Solvency levels at Sweden’s Kåpan, which manages defined contribution pensions for public sector employees, remained broadly stable during the first half of the year as strong yields managed to offset its pension obligations revaluation, the mutual provider said.
The solvency ratio stood at 151% at the end of June, down marginally from 153% at then end of December.
In its interim report, Kåpan said: “The good yields have been able to offset the effect of the association’s pension obligations being valued upwards because of the lower levels of long-term interest rates.”
The total monthly bonuses for the first six months amounted to 7.5%, after which the funding ratio stood at 100%, Kåpan said, adding that this matched the organisation’s target level.

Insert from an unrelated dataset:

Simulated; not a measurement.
{"material": "amorphous Mo₅₁W₄₉", "nominal_atomic_percent": {"Mo": 51.0, "W": 49.0}, "how_its_cells_were_made": "The learned potential PET-MAD-S 1.6 cooled 6 melts of about 100 atoms (starting temperature 2600 to 3000 K) at 21 to 210 K/ps, with its pressure corrected to DFT's, to 45% of their starting temperature, and then to 300 K in a few ps. VASP, in r²SCAN at one k-point, without spin, then relaxed each glass's atoms and volume at 0 K. So fast a quench leaves more disorder than a real glass has, and the composition may really crystallise or unmix.", "cell": "Number 5 of 5. One cell's values scatter about the glass's.", "atoms_in_the_cell": {"Mo": 51, "W": 49}, "structure": {"method": "A learned potential's quench, relaxed in r²SCAN by VASP.", "cubic_cell_side_angstrom": 11.757, "positions_angstrom": {"Mo": [[0.36, 4.28, 10.82], [5.36, 1.26, 9.94], [3.25, 2.04, 3.15], [8.78, 9.3, 11.6], [2.08, 0.29, 1.11], [2.41, 11.66, 4.04], [0.39, 9.89, 3.39], [10.38, 5.85, 6.72], [2.82, 11.65, 6.72], [7.61, 7.23, 3.39], [5.55, 7.75, 5.91], [1.68, 7.12, 10.63], [9.68, 4.66, 9.09], [8.95, 3.08, 6.83], [1.4, 9.56, 8.4], [3.22, 6.48, 5.19], [9.18, 10.43, 6.29], [10.04, 6.36, 2.24], [10.52, 1.23, 6.3], [0.18, 6.51, 8.66], [1.77, 3.19, 1.4], [6.81, 10.08, 6.97], [4.24, 1.8, 0.52], [2.78, 9.12, 5.39], [8.23, 7.76, 6.36], [6.75, 0.45, 0.19], [11.07, 9.03, 10.28], [4.78, 3.66, 9.85], [10.83, 11.18, 1.14], [11.74, 5.99, 4.17], [6.44, 9.17, 1.54], [5.1, 11.49, 2.66], [3.96, 3.87, 5.26], [10.81, 3.81, 2.4], [7.78, 2.52, 10.0], [0.21, 1.42, 3.18], [9.0, 5.17, 4.62], [8.42, 9.58, 8.93], [1.64, 4.16, 3.84], [6.15, 2.93, 7.48], [2.11, 2.29, 10.45], [0.38, 11.64, 10.49], [10.3, 8.36, 4.69], [3.84, 8.85, 9.96], [7.47, 5.38, 7.05], [11.75, 8.45, 1.1], [1.75, 7.75, 3.17], [6.21, 10.55, 9.78], [4.46, 6.29, 10.16], [9.23, 11.74, 10.81], [0.99, 0.91, 8.16]], "W": [[3.55, 7.75, 0.68], [0.17, 3.51, 7.97], [8.14, 6.68, 0.52], [4.52, 10.59, 0.06], [7.83, 4.47, 2.4], [3.29, 2.56, 7.77], [6.56, 1.83, 2.57], [11.18, 3.55, 5.22], [6.44, 3.56, 0.23], [5.84, 5.62, 4.36], [10.57, 8.57, 7.56], [10.61, 6.56, 11.16], [4.9, 10.5, 5.09], [1.79, 9.77, 11.59], [3.18, 9.81, 2.41], [4.79, 1.44, 5.09], [8.1, 0.66, 8.08], [11.43, 1.93, 0.27], [3.25, 4.79, 0.07], [0.91, 5.9, 1.3], [8.94, 1.99, 1.07], [3.35, 5.73, 2.66], [6.85, 3.33, 4.91], [10.62, 11.17, 8.39], [7.44, 0.56, 5.15], [9.14, 2.25, 3.84], [6.07, 7.7, 8.39], [10.4, 2.03, 9.44], [3.13, 11.6, 9.68], [9.36, 4.23, 11.67], [1.61, 2.0, 5.69], [6.95, 5.24, 9.69], [7.39, 9.72, 4.19], [4.28, 9.73, 7.63], [6.33, 8.14, 10.94], [2.98, 7.31, 7.86], [5.33, 0.46, 7.48], [0.3, 10.63, 5.98], [1.64, 4.95, 6.52], [9.35, 8.97, 2.33], [4.85, 8.08, 3.42], [4.7, 5.28, 7.42], [0.83, 7.72, 6.12], [8.17, 11.48, 2.22], [4.98, 3.81, 2.51], [8.82, 7.07, 9.25], [2.37, 4.85, 9.12], [5.71, 6.21, 1.37], [10.07, 11.36, 3.96]]}}, "density": {"method": "The volume that VASP's r²SCAN gave after the learned potential's quench.", "known_error": "Against 31 measured amorphous metals it was 3% high on average, and its root-mean-square error in a change was 9%.", "g_per_cm3": 14.2}, "resistivity": {"method": "Calculated by the Kubo–Greenwood formula, in r²SCAN without spin, by our plane-wave PAW DFT code, at 500 eV on a shifted 3×3×3 mesh. The formula's delta function is broadened to a half-width of 0.1 eV at 1/e of its height. The conductivity is averaged over the axes. The structure is VASP's relaxed one, with no thermal motion, so the temperature enters only by the Fermi function. Spin–orbit coupling, localisation beyond the cell, and a real sample's impurities, voids and surfaces are left out.", "known_error": "It narrowly missed our bar on 93 measured amorphous metals with under 40% of Mn, Fe and Co. It was about 10% low on average, and the root-mean-square error of the logarithm was 26% (32% among films), against 53% for one constant. By a split made afterwards, the 71 that are based on transition metals give 21% against 28%, with 83% of clearly different pairs in the right order, where our bar is 85%. All ten that measure over 300 µΩ cm came out at 0.4 to 0.7 of that. Only one of the 93 held nitrogen, and none was a boride or phosphide of an early transition metal.", "cautions": ["Some of these results are doubtful; see the notes after them."], "at_300_k_microohm_cm": 106.0, "at_other_broadenings_microohm_cm": {"0.05 eV": 106.0, "0.2 eV": 108.0, "0.4 eV": 106.0}, "notes_on_the_results": {"cautions": ["In this cell, Bragg reflections are stronger than in most of our glasses, and such partial order can lower the resistivity.", "Among the checked alloys that were calculated at 100 to 200 µΩ cm, one constant did as well as this method (22%), so a small difference from another such alloy may not be real."]}}, "density_of_states": {"method": "Our sums over the same levels, in r²SCAN without spin, by our plane-wave PAW DFT code, each broadened by exp(−x²/s²) with s = 0.15 eV, and counting both spins.", "known_error": "It wasn't checked against measurements. A measured Sommerfeld coefficient is larger than the bare one, by the electrons' coupling to vibrations and spins.", "at_the_fermi_level_per_ev_and_atom": 0.79}, "run_times": ["r²SCAN ground state and Kubo–Greenwood sums in our DFT code (100 atoms): 309 s on 16 vCPUs (AMD EPYC)."]}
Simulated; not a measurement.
{"formula": "RbCdCl3", "space_group": "Pnma", "property": "point defect", "of": {"defect": "interstitial Cd"}, "method": {"name": "r²SCAN+rVV10 supercell at one k-point, searched from several starting structures in PBEsol, corrected for its size, and set against HSE06's band edges", "program": "VASP 6.6.1, with our DFT code for the band edges and the permittivity, and pydefect 0.10.1 for the correction"}, "notes": ["Charges from +2 to 0 were calculated, in a supercell of 60 atoms whose images lie 9.7 Å apart. There, at one mean-value k-point, away from Γ, VASP relaxed seven defect structures with PBEsol, and then, with r²SCAN+rVV10, the best at each charge that the defect held. A relaxation stops, often at its first step in the second functional, once it is predicted to gain under 4 meV more in the first or 8 meV in the second, and that gain is counted. One that runs out of steps may have up to 50 meV left. The size correction (after Kumagai and Oba) uses a static permittivity of 5.5 to 7.6 by axis.", "The remaining notes are on the crystal's structure and ground state.", "The gap of a halide in r²SCAN+rVV10 is typically 25 to 35% too narrow, by our tests."], "caution": "Some of these results are doubtful; see the notes after them.", "values": {"host_band_gap_eV": 5.12, "stable_charges": [2, 0], "further_charges_may_be_stable": true, "transition_levels": [{"charges": "+2/0", "above_valence_band_eV": 3.13, "below_conduction_band_eV": 1.99}], "formation_energy_with_fermi_level_at_valence_band_top_eV": {"+2": -4.29, "+1": -1.07, "0": 1.98}, "formation_energy_with_fermi_level_in_mid_gap_eV": 0.83, "growth_for_these_energies": {"favours_the_defect": "most", "chemical_potentials_from_elements_at_0_K_eV": {"Cd": 0.0}, "in_equilibrium_with": ["elemental Cd"]}, "opposite_growth": {"chemical_potentials_from_elements_at_0_K_eV": {"Cd": -2.12}, "in_equilibrium_with": ["Cl₂ gas at 1000 K and 1 bar", "solid Rb₄CdCl₆ from the Materials Project"], "adds_to_formation_energy_eV": 2.12}, "capture_of_a_carrier": {"charge_before": 0, "captures": "hole", "zero_phonon_line_eV": 3.04, "relaxation_energy_eV": 1.09, "mean_phonon_energy_meV": 23, "huang_rhys_factor": 46.9, "classical_barrier_to_nonradiative_capture_eV": 0.87, "emission_peak_if_radiative_eV": 1.95, "emission_width_at_300_K_eV": 0.58}}, "structure": {"cell": {"a": 8.882, "b": 4.017, "c": 14.893}, "sites": [["Rb", "4c", 0.0745, 0.25, 0.1736], ["Cd", "4c", 0.334, 0.25, 0.9434], ["Cl", "4c", 0.2125, 0.25, 0.7909], ["Cl", "4c", 0.331, 0.25, 0.5043], ["Cl", "4c", 0.4737, 0.25, 0.1012]], "relaxed_in": "r²SCAN+rVV10", "starting_structure": "a measured one from the Crystallography Open Database"}, "ground_state": {"method": "r²SCAN+rVV10", "program": "our DFT code", "energy_above_hull_meV_per_atom": 0, "magnetic_order": "none"}, "notes_on_the_results": {"notes": ["Aligned by the mean electrostatic potential, HSE06's valence-band top lies 0.54 eV below r²SCAN+rVV10's, and its conduction-band bottom 0.26 eV above r²SCAN+rVV10's, whose gap is 4.31 eV with the supercell's settings. Unless it is said below, a deep level stays put while those edges move, so its depth changes by that edge's shift.", "The level (+2/0) takes more than one electron at once, but there the charge +1 lies 0.09 eV higher, so near that a negative U isn't shown.", "At a charge of +2, it has 5 Cl at 2.49 to 2.77 Å, and one Cd atom has moved 0.8 Å away from it. At a charge of 0, it has 1 Cd at 2.59 Å and 4 Cl at 2.68 to 2.78 Å, and 3 Cl atoms have moved 0.7 to 0.9 Å away from it.", "At a charge of 0 the defect can capture a hole from the valence-band top, which frees 3.04 eV. The atoms then move, by 7.8 amu^½ Å in mass-weighted distance, and give 1.09 eV to phonons, so the emission peaks at 1.95 eV. Of that relaxation, 0.31 eV is the correction for the cell's size, mostly for the ions' polarisation beyond it. The motion and its forces are only those within the cell. By the forces that set off that motion, the phonons' mean energy is 23 meV, and so the Huang–Rhys factor is 47. That makes the band 0.38 eV wide at half its height in the cold, and 0.58 eV at 300 K. The two states' parabolas cross 0.87 eV up, which is the classical barrier to capture without light. Any error in HSE06's gap passes into these energies. This capture is at the level (+1/0), 3.04 eV above the valence-band top and 2.07 eV below the conduction-band bottom. That isn't among the levels above, since the state at a charge of +1 misses being stable by 0.09 eV where it comes nearest. In that state, with one unpaired electron and 72% of the atoms' spin on two Cd and two Cl, it has 4 Cl at 2.56 to 2.70 Å and 1 Cd at 2.78 Å. Stiff modes rule the phonons' mean energy, so the Huang–Rhys factor is a lower bound. The hole is taken from its band's edge, though by this method it first traps itself in this crystal, by 0.77 eV, which would lower the zero-phonon line by as much. In our tests in GaN, this method's emission peaks were 0.15 to 0.9 eV too low.", "No run was made at a negative charge, since the search stops where PBEsol shows no level of the defect's own for more electrons, so such a state isn't ruled out.", "Cl₂ is taken as no richer than at 1000 K and 1 bar, and all else is at 0 K. With the Fermi level less than 2.14 eV above the valence-band top its energy is below zero, so it would form until it had pushed the Fermi level back.", "Each charge's spin was chosen at a k-point that splits degenerate levels, and in PBEsol unless another came close there, so a higher one may be the true one. Only its likeliest places were calculated, so a lower one may have been missed. Only the nearest neighbours are listed, so longer bonds may be left out. HSE06 often makes so wide a gap too narrow, by a few tenths of an eV or, in the widest, by over 2 eV, so levels may lie further from one edge or both than is given, and one just inside the true gap may be missed. The edges' error also passes into the formation energies of charged states, and of those with a shallow or localised carrier.", "The remaining notes are on the crystal's structure and ground state.", "Learned potentials relaxed some other structures of this formula and put them higher, and DFT didn't calculate them, so one may still be lower."], "on_the_method": {"known_error": "This sort of defect wasn't checked systematically, but donors' levels deeper than 0.1 eV were 0.4 eV from measured ones on average, and anion vacancies' 0.6 eV; formation energies were 0.5 eV off for Schottky and Frenkel pairs, nearly all in halides, and a like calculation of neutral oxygen vacancies was 0.8 eV off."}}, "run_times": {"this_property": ["Our DFT code, r²SCAN single point, 2 runs (20 atoms): 18 s (20 k-points) and 30 s (84 k-points) on 4 vCPUs (AMD EPYC).", "Our DFT code, r²SCAN single point with band energies, 2 runs (20 atoms, 20 k-points): 10 s (bands at 22 k-points) and 18 s (bands at 61 k-points) on 16 vCPUs (AMD EPYC).", "Our DFT code, HSE06 single point with band energies (20 atoms, 18 k-points, bands at 2 k-points): 2.5 min on 16 vCPUs (AMD EPYC).", "Our DFT code, r²SCAN single point with band energies (20 atoms, 32 k-points, bands at 4 k-points): 23 s on 4 vCPUs (AMD EPYC).", "Our DFT code, r²SCAN DFPT Γ-point phonons, permittivity and Born charges with their ground state (20 atoms, 20 k-points, further k-points of its own for the field's response): 61 s on 16 vCPUs (AMD EPYC).", "pydefect, finite-size charge corrections, 9 runs: 2 to 3 s each on 4 vCPUs (AMD EPYC), summing to 20 s.", "Its runs, timed or not, include those on the perfect crystal, and any on an element, but not those behind its hull of competing phases."]}}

The funding ratio was 108% at the end of June 2013.
Kåpan pointed out that a decision had been made in April 2013 to change the bonus payment rules so that bonuses are paid monthly in arrears instead of yearly.
The investment return for the first half was 5.9%, up from 2.3% in the first half of 2013.
Total assets rose to SEK65.23bn (€713m) from SEK60.26bn at the end of December.
Meanwhile, Swedish occupational pensions provider Alecta said its defined contribution pension scheme — Alecta Optimal Pension — produced a 7.5% return on investments between January and June this year, up from 5.5% in the corresponding period last year.
Alecta’s defined benefit pension product gave a 6.3% return compared with 2.7% in the first half of 2013.
Solvency was little changed, dipping to 164% from 165%, according to the company’s interim figures.
Assets under management rose to SEK642bn.